Fire-D: Analysis and ML-Ready NASA-Centric Remote Sensing of Wildfire and Smoke

Description

Earth science remote sensing imagery is rich in structural and spectral information, making such data an ideal platform for benchmarking for a broad range of machine learning (ML) tasks, from pattern retrieval to physics-informed classification to anomaly detection to transfer learning. Nevertheless, the utility of Earth science remote sensing data remains largely unexplored by the broader ML community. Our goal is to bridge this gap and bring a rich variety of multisource multi-resolution Earth image data to a wider range of ML researchers who are non-experts in remote sensing, thereby increasing the utility and societal impact of such data products. In particular, motivated by the emerging wildfire crisis, we present radiometrically and geometrically calibrated radiance data from airborne and orbital instruments from the National Aeronautics and Space Administration (NASA), the National Oceanic and Atmospheric Administration (NOAA), and the Korean Meteorological Administration (KMA).

Given the scarce occurrence of wildfires and complex spatio-temporal dependencies in radiance data, these datasets are especially well suited for benchmarking unsupervised and self-supervised learning tasks both on images and non-Euclidean objects. Our experiments on these datasets indicate that contrastive learning and transfer learning algorithms can capture the structures of views and scenes, map pixel space of multi-sensor imagery to a high-level embedding space for further downstream tasks, and facilitate more cohesive integration of the state-of-the-art ML approaches into wildfire risk analytics.

All NASA-based observations are freely usable under the Creative Commons Zero License.There are also no restrictions on the use of GOES DataGK2A data are also open data without any restrictions on its use.

For the Planet data, we cannot not share the Radiances, but all masks within this dataset are freely usable with no restrictions.

 

Use:

An example of programmatic data access and usage can be found in the dataset's associated GitHub repository

 

On the data input, input geometrically and radiometrically calibrated radiance data has been pulled from various NASA, NOAA, Planet, and KMA archives.
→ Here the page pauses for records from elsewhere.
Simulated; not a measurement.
{"formula": "Rb2Tl2ZnF6", "space_group": "C2/m", "property": "effective masses", "method": {"name": "r²SCAN without spin–orbit coupling or phonons, as the bare bands' conductivity masses, averaged over each edge's carriers at 300 K", "program": "The DFT code and BoltzTraP2 26.3.1"}, "notes": ["A carrier's mass is the harmonic mean over directions.", "The distance to the next band is the least at one k-point, among the states within 0.1 eV of the edge.", "Spin–orbit coupling on its heavy atoms can change the masses markedly.", "Coordinates of k are in the reciprocal axes of the conventional cell.", "The remaining notes are on the crystal's structure and ground state.", "Without spin–orbit coupling, the gap in r²SCAN of a halide of Tl or Pb is typically about 10% too narrow.", "With spin–orbit coupling a gap in r²SCAN is usually too narrow, so it needn't be nearer the real one than the gap without."], "caution": "Some of these results are doubtful; see the notes after them.", "values": {"electron_mass_mₑ": 0.88, "electron_masses_by_direction_mₑ": {"at 2° from the normal to the bc plane": 0.68, "along b": 0.76, "at 2° from c": 1.6}, "electron_density_of_states_mass_mₑ": 1.4, "effective_density_of_conduction_states_at_300_K_per_cm3": 4.3e+19, "conduction_bottom_at": "near k = (0.25, 1, 0)", "distance_to_the_next_conduction_band_eV": 0.74, "hole_mass_mₑ": 3.0, "hole_masses_by_direction_mₑ": {"along b": 2.0, "at 17° from [101]": 2.3, "at 12° from [10−1]": 19}, "hole_density_of_states_mass_mₑ": 6.8, "effective_density_of_valence_states_at_300_K_per_cm3": 4.5e+20, "valence_top_at": "zone-boundary point k = (0, 1, 0.5)", "distance_to_the_next_valence_band_eV": 0.09}, "structure": {"cell": {"a": 6.796, "b": 11.216, "c": 6.248, "beta": 104.93}, "sites": [["Rb", "4g", 0, 0.3444, 0], ["Tl", "4h", 0, 0.1654, 0.5], ["Zn", "2a", 0, 0, 0], ["F", "4i", 0.1758, 0, 0.756], ["F", "8j", 0.1752, 0.129, 0.1769]], "relaxed_in": "r²SCAN", "starting_structure": "a calculated one from the Alexandria database"}, "ground_state": {"method": "r²SCAN", "program": "dft", "energy_above_hull_meV_per_atom": 83, "magnetic_order": "none"}, "notes_on_the_results": {"notes": ["HSE06 puts the valence top at Γ, so the holes' masses may differ from these."], "on_the_method": {"known_error": "We have no test on bands as narrow as its holes', whose masses depend strongly on the functional, and whose real carriers often hop as small polarons."}}, "run_times": {"this_property": ["r²SCAN single point with band energies, 2 runs (11 atoms, 40 k-points): 14 s (bands at 1 k-point) and 27 s (bands at 75 k-points) on 4 vCPUs (Intel Xeon).", "r²SCAN single point with band energies, 4 runs (11 atoms, 40 k-points): from 11 s (bands at 285 k-points) to 31 s (bands at 320 k-points) on 16 vCPUs (Intel Xeon), summing to 70 s.", "BoltzTraP2, band interpolation and Boltzmann transport (11 atoms, 3 bands, 570 irreducible k-points): 4 s on 4 vCPUs (AMD EPYC).", "Together these used 22 vCPU-minutes."]}}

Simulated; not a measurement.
{"formula": "LiCrO2", "space_group": "Fd-3m", "property": "electric field gradients and quadrupole couplings", "method": {"name": "r²SCAN+U (U = 1 eV on Cr)", "program": "dft", "known_error": "In our tests on 74 crystals, none a known magnet or with a U, 83 quadrupole couplings lay typically 10% from the measured ones, but small ones can be far off, and in four salts with nearly degenerate d orbitals Fe's Mössbauer splittings were mostly 1.6 to 3 times too large."}, "notes": ["The gradients are for atoms at rest. Vzz is the tensor's principal value of largest size. A coupling is the size of eQVzz/h, for the isotope's tabulated quadrupole moment Q (Stone, IAEA, INDC(NDS)-0833, 2021).", "The gradients are those of the magnetic state, whose order, uneven filling of the orbitals or slight distortion can give a site a gradient or an asymmetry that the structure's symmetry forbids. Where it makes a site's atoms differ, the largest is given. An NQR line leaves out the hyperfine field of that order, which would split it.", "The remaining notes are on the crystal's structure and ground state.", "In our tests on oxides, the gap in r²SCAN with a U missed measured ones by 0.5 eV on average, and was about as often too wide as too narrow.", "r²SCAN+U can choose the wrong magnetic order, or give one to a crystal that really has none."], "caution": "The crystal's structure or ground state is in some doubt; see the notes after the results.", "values": {"sites": {"Li": {"Vzz_1e21_V_per_m2": -0.055, "asymmetry": 0.25, "Vzz_axis": "at 54° to its shortest bond (to O)", "isotope": "7Li", "quadrupole_coupling_size_MHz": 0.053, "highest_NQR_line_MHz": 0.027}, "Cr": {"Vzz_1e21_V_per_m2": -0.51, "asymmetry": 0.61, "isotope": "53Cr", "quadrupole_coupling_size_MHz": 1.84, "highest_NQR_line_MHz": 0.975}, "O": {"Vzz_1e21_V_per_m2": -1.63, "asymmetry": 0.04, "isotope": "17O", "quadrupole_coupling_size_MHz": 1.01, "highest_NQR_line_MHz": 0.302}}}, "structure": {"origin_choice": 2, "cell": {"a": 8.229}, "sites": [["Li", "16c", 0, 0, 0], ["Cr", "16d", 0.5, 0.5, 0.5], ["O", "32e", 0.2574, 0.2574, 0.2574]], "relaxed_in": "r²SCAN+U (U = 1 eV on Cr)", "starting_structure": "a calculated one from the Open Quantum Materials Database"}, "ground_state": {"method": "r²SCAN+U", "program": "dft", "energy_above_hull_meV_per_atom": 0, "magnetic_order": "antiferromagnetic"}, "notes_on_the_results": {"notes": ["The remaining notes are on the crystal's structure and ground state.", "In its magnetic order, a distortion strains the crystal by up to 0.3% and shifts atoms by up to 0.01 Å, which is averaged out in the structure that is given."]}, "run_times": {"this_property": ["r²SCAN+U single point with electric field gradients (32 atoms, 150 k-points, spin-polarised): 43 s on 16 vCPUs (Intel Xeon)."]}}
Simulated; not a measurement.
{"formula": "NbMn4Rh", "space_group": "F-43m", "property": "magnetic ground state among collinear orders", "method": {"name": "r²SCAN", "program": "dft", "known_error": "On metals of V to Ni other than oxides and halides in our tests, it told rightly whether a magnet has a net moment or is an antiferromagnet in 82 of 96, made strong magnets' net moments 14% too large on average, and gave moments to 13 of 22 that have no magnetic order. Its competing phases and elements may have used any of our builds. Put on one zero, their energies agreed within 0.13 meV per atom in nine of ten, but about one magnetic run in fifty ended in another state."}, "notes": ["The moments are spins alone, and a site's is that within a sphere whose radius is about 0.4 of its atom's shortest bond.", "Plain r²SCAN's moments in the antiferromagnetic metals that we tested were about right where the measured ones are large, but 1 to 2 μB too high where those are about 2 μB or less. Plain r²SCAN also gives moments, small or large, to many metals that have no magnetic order.", "r²SCAN's large moments on Mn made several metals' volumes over 5% too large in our tests."], "caution": "Some of these results are doubtful; see the notes after them.", "values": {"magnetic_order": "antiferromagnetic", "kind_of_order_is_decided_in_this_method": true, "net_moment_μB_per_formula_unit": 0.0, "site_moments_μB": {"Mn": [3.06, -3.06], "Rh": [0.31, -0.31]}, "list_of_orders": [{"order": "spins opposed in 2/3 of the Mn–Mn pairs at 2.43 Å and 2/3 at 4.21 Å (no moment on Rh)", "energy_meV_per_magnetic_atom": -205}, {"order": "the ground state's order (spins opposed in 1/3 of the Mn–Mn pairs at 2.43 Å and 2/3 at 4.21 Å)", "energy_meV_per_magnetic_atom": -197}, {"order": "spins opposed in half of the Mn–Mn pairs at 2.43 Å and half at 4.21 Å", "energy_meV_per_magnetic_atom": -157}, {"order": "spins opposed in 1/4 of the Mn–Mn pairs at 2.43 Å and half at 4.21 Å (no moment on Rh)", "energy_meV_per_magnetic_atom": -151}, {"order": "parallel spins on Mn and Rh with Nb opposed (0.9 μB on Rh)", "energy_meV_per_magnetic_atom": 0}]}, "structure": {"cell": {"a": 6.956}, "sites": [["Nb", "4a", 0, 0, 0], ["Mn", "16e", 0.6236, 0.6236, 0.6236], ["Rh", "4c", 0.25, 0.25, 0.25]], "relaxed_in": "r²SCAN", "starting_structure": "a calculated one from the Alexandria database"}, "ground_state": {"method": "r²SCAN", "program": "dft", "energy_above_hull_meV_per_atom": 194}, "notes_on_the_results": {"notes": ["By their coarse meshes of k-points, the list's energies can be several meV off.", "Spins are opposed in 2/3 of the Mn–Mn pairs at 2.43 Å and in none at 2.49 Å. The spins form (100) layers 1.8 Å apart, two up and two down.", "This is the lowest state found from 18 collinear starts. The list's distances and energies, per Mn, are from rougher runs with fewer k-points, on the structure relaxed from parallel spins. With the two compared states relaxed and with the full k-points, this state lies 227 meV per Mn below the state whose large Mn and Rh spins are parallel. The order that is lowest in the list ends 12.7 meV per Mn above this one. The list leaves out further states, from −146 up.", "In its magnetic order, a distortion strains the crystal by up to 1.6% and shifts atoms by up to 0.05 Å, which is averaged out in the structure that is given."]}}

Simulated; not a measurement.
{"formula": "C12H14MnN4O14", "space_group": "P-1", "property": "band gap", "method": {"name": "HSE06, without phonons or spin–orbit coupling", "program": "dft", "known_error": "In our tests on eight chalcogenides of divalent manganese, HSE06 missed the measured gap by 0.3 eV on average, and was about 1 eV too narrow in the one oxide."}, "notes": ["The least direct gap is taken within one spin.", "Coordinates of k are in the reciprocal axes of the conventional cell.", "The remaining notes are on the crystal's structure and ground state.", "r²SCAN+U+rVV10 can choose the wrong magnetic order, or give one to a crystal that really has none."], "caution": "The crystal's structure or ground state is in some doubt; see the notes after the results.", "values": {"band_gap_eV": 1.51, "gap_type": "indirect, but nearly direct", "valence_top_at": "zone-boundary point k = (0.5, −0.5, 0)", "conduction_bottom_at": "zone-boundary point k = (0.5, 0, 0)", "least_direct_gap_eV": 1.54, "least_direct_gap_at": "zone-boundary point k = (0.5, 0, 0)", "sizes_of_the_largest_moments_within_atomic_spheres_μB": {"Mn": 4.18}}, "structure": {"cell": {"a": 7.305, "b": 7.746, "c": 8.346, "alpha": 63.85, "beta": 80.07, "gamma": 88.87}, "sites": [["Mn", "1a", 0, 0, 0], ["C", "2i", 0.1123, 0.3106, 0.099], ["C", "2i", 0.2795, 0.3616, 0.9478], ["C", "2i", 0.3596, 0.5474, 0.8618], ["C", "2i", 0.4147, 0.5406, 0.3322], ["C", "2i", 0.5055, 0.2753, 0.7576], ["C", "2i", 0.4887, 0.4047, 0.2776], ["O", "2i", -0.0023, 0.266, 0.7514], ["O", "2i", 0.0046, 0.8234, 0.8668], ["O", "2i", 0.101, 0.4135, 0.1811], ["O", "2i", 0.1525, 0.7685, 0.5054], ["O", "2i", 0.29, 0.0497, 0.9742], ["O", "2i", 0.2903, 0.1599, 0.5052], ["O", "2i", 0.4382, 0.1132, 0.2803], ["N", "2i", 0.3553, 0.2273, 0.8943], ["N", "2i", 0.4007, 0.2129, 0.3614], ["H", "2i", 0.0563, 0.7503, 0.3428], ["H", "2i", 0.0596, 0.6287, 0.2299], ["H", "2i", 0.0651, 0.7077, 0.6218], ["H", "2i", 0.186, 0.8951, 0.4919], ["H", "2i", 0.3, 0.6534, 0.9035], ["H", "2i", 0.2955, 0.5054, 0.4404], ["H", "2i", 0.4457, 0.8424, 0.2706]], "relaxed_in": "r²SCAN+U+rVV10 (U = 1.7 eV on Mn)", "starting_structure": "a measured one from the Crystallography Open Database"}, "ground_state": {"method": "r²SCAN+U+rVV10", "program": "dft", "energy_above_hull_meV_per_atom": 381, "band_gap_eV": 0.76, "magnetic_order": "ferromagnetic", "kind_of_order_is_decided_in_this_method": false}, "notes_on_the_results": {"notes": ["Both edges belong to the majority spin.", "The remaining notes are on the crystal's structure and ground state.", "Its volume ends 7% smaller than in the measured structure from which it began. The calculation leaves out thermal and zero-point expansion.", "The magnetic order is undecided, since the lowest states are too close to rank with confidence. The spins lie 7.3 Å or more apart and hardly couple, so they would be paramagnetic at all but the lowest temperatures."]}, "run_times": {"this_property": ["HSE06 single point with band energies (45 atoms, 3×3×3 k-mesh, bands at 7 k-points, spin-polarised): 52 s on 16 vCPUs (AMD EPYC)."]}}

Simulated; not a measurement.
{"formula": "Ca2FePt4Ge3", "space_group": "P-4m2", "property": "magnetic moments under pressure", "method": {"name": "r²SCAN, from cells of slightly less and more volume with the shape and atoms relaxed, at 0 K", "program": "dft", "known_error": "In our tests of r²SCAN on three strongly magnetic metals, the net moment's fall with pressure was within 12% of the measured one in two of them, but three times too small in YFe₂, and in 29 crystals whose d ln m/d ln V was 1 or more, another meta-GGA found no magnetic order in half, and typically differed by a factor of two in the rest."}, "notes": ["The values leave out spin–orbit coupling.", "The remaining notes are on the crystal's structure and ground state.", "r²SCAN puts the magnetic metals Cr, Fe and Co too low in energy beside many of their compounds, so one that has been made can seem unstable, most of all where that element is among its competing phases.", "r²SCAN can give a metal moments that are too large, or that the real one lacks, and can choose the wrong order."], "caution": "Some of these results are doubtful; see the notes after them.", "structure": {"cell": {"a": 4.181, "c": 10.501}, "sites": [["Ca", "2g", 0, 0.5, 0.2469], ["Fe", "1a", 0, 0, 0], ["Pt", "1c", 0.5, 0.5, 0.5], ["Pt", "1d", 0, 0, 0.5], ["Pt", "2g", 0, 0.5, 0.867], ["Ge", "1b", 0.5, 0.5, 0], ["Ge", "2g", 0, 0.5, 0.6368]], "relaxed_in": "r²SCAN", "starting_structure": "a calculated one from the Alexandria database"}, "values": {"log_moment_slope_with_log_volume": null, "hydrostatic_bulk_modulus_GPa": 101}, "ground_state": {"method": "r²SCAN", "program": "dft", "energy_above_hull_meV_per_atom": 32, "magnetic_order": "ferromagnetic", "kind_of_order_is_decided_in_this_method": false}, "notes_on_the_results": {"notes": ["With 2% less and more volume (steps of 0.02 in ln V), and the shape and atoms relaxed, in the same magnetic order, the pressure changes by +2.26 and −1.78 GPa, which is a bulk modulus of 101 GPa. Each 1% of volume changes a by 0.71% and c by −0.42%.", "The integral of the spin density's size, which is 0.43 μB per atom, changes by −0.38% when squeezed and by −1.22% when stretched. Those make no single slope, as where the spin state changes. The squeezed side alone gives a d ln m/d ln V of 0.19 and the stretched side −0.61, and neither counts as a result.", "Its elastic constants didn't settle whether the structure is mechanically stable, and these results are for it with its symmetry kept.", "The remaining notes are on the crystal's structure and ground state.", "The magnetic order is undecided, since the lowest states are too close to rank with confidence."]}, "run_times": {"this_property": ["r²SCAN relaxation in a fixed cell, 7 runs (10 atoms, 486 k-points, spin-polarised): from 21 s (2 steps) to 78 s (3 steps) on 16 vCPUs, summing to 6.0 min."]}}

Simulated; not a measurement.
{"formula": "KGdZnTe3", "space_group": "Cmcm", "property": "band gap", "method": {"name": "HSE06, without phonons or spin–orbit coupling, but for the values that name the coupling", "program": "dft", "known_error": "In our tests on 150 semiconductors to which it gave 1 to 4 eV, HSE06 missed the measured gap by 0.3 eV on average, and was up to about 1 eV too narrow in ionic ones."}, "notes": ["Whether the gap is direct is judged in the zone of the magnetic cell, which is twice as large as the crystal's primitive cell and folds its bands.", "That is with the moments along c, and is only an estimate, since a magnet's band edges may be other states in the two methods.", "The remaining notes are on the crystal's structure and ground state.", "r²SCAN+rVV10 can choose the wrong magnetic order, or give one to a crystal that really has none."], "caution": "The crystal's structure or ground state is in some doubt; see the notes after the results.", "values": {"band_gap_eV": 2.06, "gap_type": "indirect", "least_direct_gap_eV": 2.14, "band_gap_with_spin_orbit_eV": 1.84}, "structure": {"cell": {"a": 4.381, "b": 15.376, "c": 11.669}, "sites": [["K", "4c", 0, 0.2493, 0.25], ["Gd", "4a", 0, 0, 0], ["Zn", "4c", 0, 0.5367, 0.25], ["Te", "4c", 0, 0.9296, 0.25], ["Te", "8f", 0, 0.3663, 0.564]], "relaxed_in": "r²SCAN+rVV10", "starting_structure": "a calculated one, made by putting other elements into a structure from the Materials Project or the Crystallography Open Database and relaxing it with the learned potential PET-OMat"}, "ground_state": {"method": "r²SCAN+rVV10", "program": "dft", "energy_above_hull_meV_per_atom": 15, "band_gap_eV": 1.74, "band_gap_with_spin_orbit_eV": 1.52, "magnetic_order": "antiferromagnetic"}, "notes_on_the_results": {"notes": ["The gap with spin–orbit coupling is HSE06's, less the 0.22 eV that the coupling takes from the gap in r²SCAN+rVV10 on this structure.", "The remaining notes are on the crystal's structure and ground state.", "The ground state's band edges weren't searched for again with spin–orbit coupling, so its gap with that may be too wide."]}, "run_times": {"this_property": ["HSE06 single point with band energies (24 atoms, 12 k-points, bands at 6 k-points, spin-polarised): 2.3 min on 32 vCPUs (Intel Xeon).", "PBEsol+U single point (24 atoms, 4 k-points, spin-polarised): 17 s on 4 vCPUs (Intel Xeon).", "HSE06 single point (24 atoms, 12 k-points, spin-polarised): 47 s on 32 vCPUs (Intel Xeon).", "Together these used 1.7 vCPU-hours."]}}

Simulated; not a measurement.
{"formula": "Mg(H2PO4)2·2H2O", "space_group": "P2_1/c", "property": "quasiparticle band gap", "method": {"name": "G₀W₀ from r²SCAN, without phonons or spin–orbit coupling", "program": "dft", "known_error": "In our tests on 11 crystals to which it gave over 7 eV, G₀W₀ from r²SCAN missed the measured band gap by 0.45 eV on average and by up to 0.9, and was too wide in all five oxides and too narrow in three of four fluorides."}, "notes": ["Excitons absorb light below this gap: by some tens of meV in a covalent semiconductor, by up to several tenths of an eV in an oxide, and by 1 to 4 eV where molecular ions or separate groups, such as NO₂⁻ or VO₄³⁻, hold them.", "The DFT code gives the quasiparticle levels, and our own scripts extrapolate them in plane waves and k-points and interpolate them onto a denser mesh of k-points.", "Coordinates of k are in the reciprocal axes of the conventional cell."], "caution": "Some of these results are doubtful; see the notes after them.", "values": {"band_gap_eV": 9.57, "gap_type": "indirect, but nearly direct", "valence_top_at": "near k = (0.21, 0.06, −0.47)", "conduction_bottom_at": "Γ", "least_direct_gap_eV": 9.62, "least_direct_gap_at": "Γ", "numerical_error_eV": 0.09, "quasiparticle_weight_at_valence_top": 0.82, "quasiparticle_weight_at_conduction_bottom": 0.88, "gap_between_the_same_states_in_r²SCAN_eV": 6.41, "gap_between_the_same_states_with_bare_exchange_eV": 16.3}, "structure": {"cell": {"a": 5.225, "b": 9.89, "c": 8.53, "beta": 123.78}, "sites": [["Mg", "2a", 0, 0, 0], ["H", "4e", 0.1164, 0.2182, 0.5046], ["H", "4e", 0.4021, 0.5759, 0.3361], ["H", "4e", 0.4153, 0.0465, 0.7287], ["H", "4e", 0.4659, 0.6125, 0.1055], ["P", "4e", 0.1019, 0.714, 0.8425], ["O", "4e", 0.0069, 0.163, 0.8519], ["O", "4e", 0.1288, 0.1614, 0.6063], ["O", "4e", 0.1246, 0.6336, 0.3622], ["O", "4e", 0.4229, 0.6471, 0.9834], ["O", "4e", 0.4681, 0.0355, 0.2036]], "relaxed_in": "r²SCAN+rVV10", "starting_structure": "a calculated one from the Materials Project"}, "ground_state": {"method": "r²SCAN+rVV10", "program": "dft", "energy_above_hull_meV_per_atom": 0, "band_gap_eV": 6.32, "magnetic_order": "none"}, "notes_on_the_results": {"notes": ["G₀W₀ starts from r²SCAN without rVV10, whose gap on this structure is 6.41 eV.", "Other k-points, in another valley or along a flat band, lie so near an edge in energy that whether the gap is direct is too close to tell. Taken at face value, the valence band is 0.03 eV lower at the zone-boundary point k = (0, 0.5, 0.5) than at a point near k = (0.21, 0.06, −0.47).", "On 20 k-points, with the screening and the empty bands cut off at 100 eV, G₀W₀'s gap is an unconverged 8.93 eV. Extrapolating the mesh, from 8 and 20 points, changes that by 0.00 eV. Extrapolating the basis, by runs with harder PAW files and cutoffs of up to 260 eV on a coarser mesh, and by a remainder that is fitted to higher cutoffs in small cells, changes it by +0.64 eV. The numerical error is about ±0.09 eV, mostly from the basis.", "Leaving out phonons usually makes so wide a gap wider than the real one, but G₀W₀ itself can fall short here, and the two errors then partly cancel: against measured gaps with the phonons' narrowing removed, G₀W₀ from r²SCAN was 0.3 eV too narrow in MgO and 0.9 in LiF."]}, "run_times": {"this_property": ["G₀W₀@r²SCAN quasiparticle energies with their ground state, 4 runs (42 atoms): from 29 s (2 k-points, 920 bands, 100 eV screening cutoff) to 2.4 min (2 k-points, 1,851 bands, 165 eV screening cutoff) on 4 vCPUs (Intel Xeon), summing to 5.5 min.", "G₀W₀@r²SCAN quasiparticle energies with their ground state, 2 runs (42 atoms): 52 s (20 k-points, 920 bands, 100 eV screening cutoff) and 88 s (2 k-points, 3,576 bands, 260 eV screening cutoff) on 16 vCPUs (Intel Xeon).", "r²SCAN+rVV10 single point with band energies (42 atoms, 36 k-points, bands at 10 k-points): 12 s on 16 vCPUs (Intel Xeon).", "Together these used 63 vCPU-minutes."]}}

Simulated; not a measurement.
{"formula": "MgZnSe2", "space_group": "Pnma", "property": "electronic permittivity and Born charges", "method": {"name": "HSE06 perturbation theory, with the ions held, on the structure from r²SCAN+rVV10", "program": "dft", "known_error": "In our tests of HSE06 on 19 crystals without moments, the electronic permittivity was typically 2% from the measured one, and at worst 35% too low."}, "notes": ["The indices and the reflectance, at normal incidence, hold well below the gap and above the vibrations, and the polarisability is by Clausius and Mossotti's relation. A single permittivity is a mean over directions, and the single index and the reflectance follow from the mean electronic permittivity. The principal indices are listed lowest first, and the birefringence is their spread.", "Tensors have x along a and y in the plane of a and b, and a Born tensor is that of the atom at its site's listed position, with a row for each direction of the field. An element's sites are numbered in the structure's order.", "The structure's stability wasn't tested in HSE06.", "The remaining notes are on the crystal's structure and ground state.", "The gap in r²SCAN+rVV10 is typically 20 to 30% too narrow, by our tests."], "caution": "The crystal's structure or ground state is in some doubt; see the notes after the results.", "structure": {"cell": {"a": 10.282, "b": 4.124, "c": 10.606}, "sites": [["Mg", "4c", 0.0415, 0.25, 0.1271], ["Zn", "4c", 0.116, 0.25, 0.5494], ["Se", "4c", 0.3486, 0.25, 0.535], ["Se", "4c", 0.475, 0.25, 0.1433]], "relaxed_in": "r²SCAN+rVV10", "starting_structure": "a calculated one from the Alexandria database"}, "values": {"electronic_permittivity": 4.35, "refractive_index": 2.09, "principal_refractive_indices": [1.995, 2.127, 2.131], "birefringence": 0.137, "reflectance_below_the_gap": 0.124, "electronic_polarisability_Å3_per_formula_unit": 14.2, "electronic_permittivity_tensor": [[4.53, 0, 0], [0, 4.54, 0], [0, 0, 3.98]], "born_charges_e": [{"site": "Mg", "mean": 1.88, "tensor": [[1.49, 0, -0.02], [0, 1.79, 0], [-0.16, 0, 2.37]]}, {"site": "Zn", "mean": 1.94, "tensor": [[2.49, 0, 0.22], [0, 2.18, 0], [0.21, 0, 1.14]]}, {"site": "Se1", "mean": -1.9, "tensor": [[-2.53, 0, 0.21], [0, -1.78, 0], [0.14, 0, -1.38]]}, {"site": "Se2", "mean": -1.92, "tensor": [[-1.45, 0, 0.03], [0, -2.19, 0], [-0.04, 0, -2.13]]}]}, "ground_state": {"method": "r²SCAN+rVV10", "program": "dft", "energy_above_hull_meV_per_atom": 148, "magnetic_order": "none"}, "notes_on_the_results": {"notes": ["The remaining notes are on the crystal's structure and ground state.", "Another structure of this formula, one from Alexandria in space group Pna2_1, lies 124 meV per atom below the crystal."]}, "run_times": {"this_property": ["HSE06 single point (16 atoms, 12 k-points): 20 s on 16 vCPUs (AMD EPYC).", "HSE06 DFPT permittivity and Born charges with their ground state (16 atoms, 12 k-points, further k-points of its own for the field's response): 3.2 min on 32 vCPUs (AMD EPYC).", "Together these used 1.8 vCPU-hours."]}}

For instruments that have multiple different spatial resolutions within their spectral bands (GOES and GK2A), all bands have been resampled to the lowest collective spatial resolution.

Geometric and radiometric calibration has been done by the science data processing pipelines of the various missions, and would not need to be done by anyone else looking to curate the same data. Further information for each instrument can be found in each of the publicly available Level-1 algorithm theoretical basis documents (ATBDs)

All input and label data have been put in GeoTiff format. Each band is in a separate raster band and each scene is in a separate GeoTiff file. Label files and input files are in separate tar files, labeled respectively, and the file names match for input and labels, with the exception of an additional .fire and .smoke in the respective label filenames and subfolders.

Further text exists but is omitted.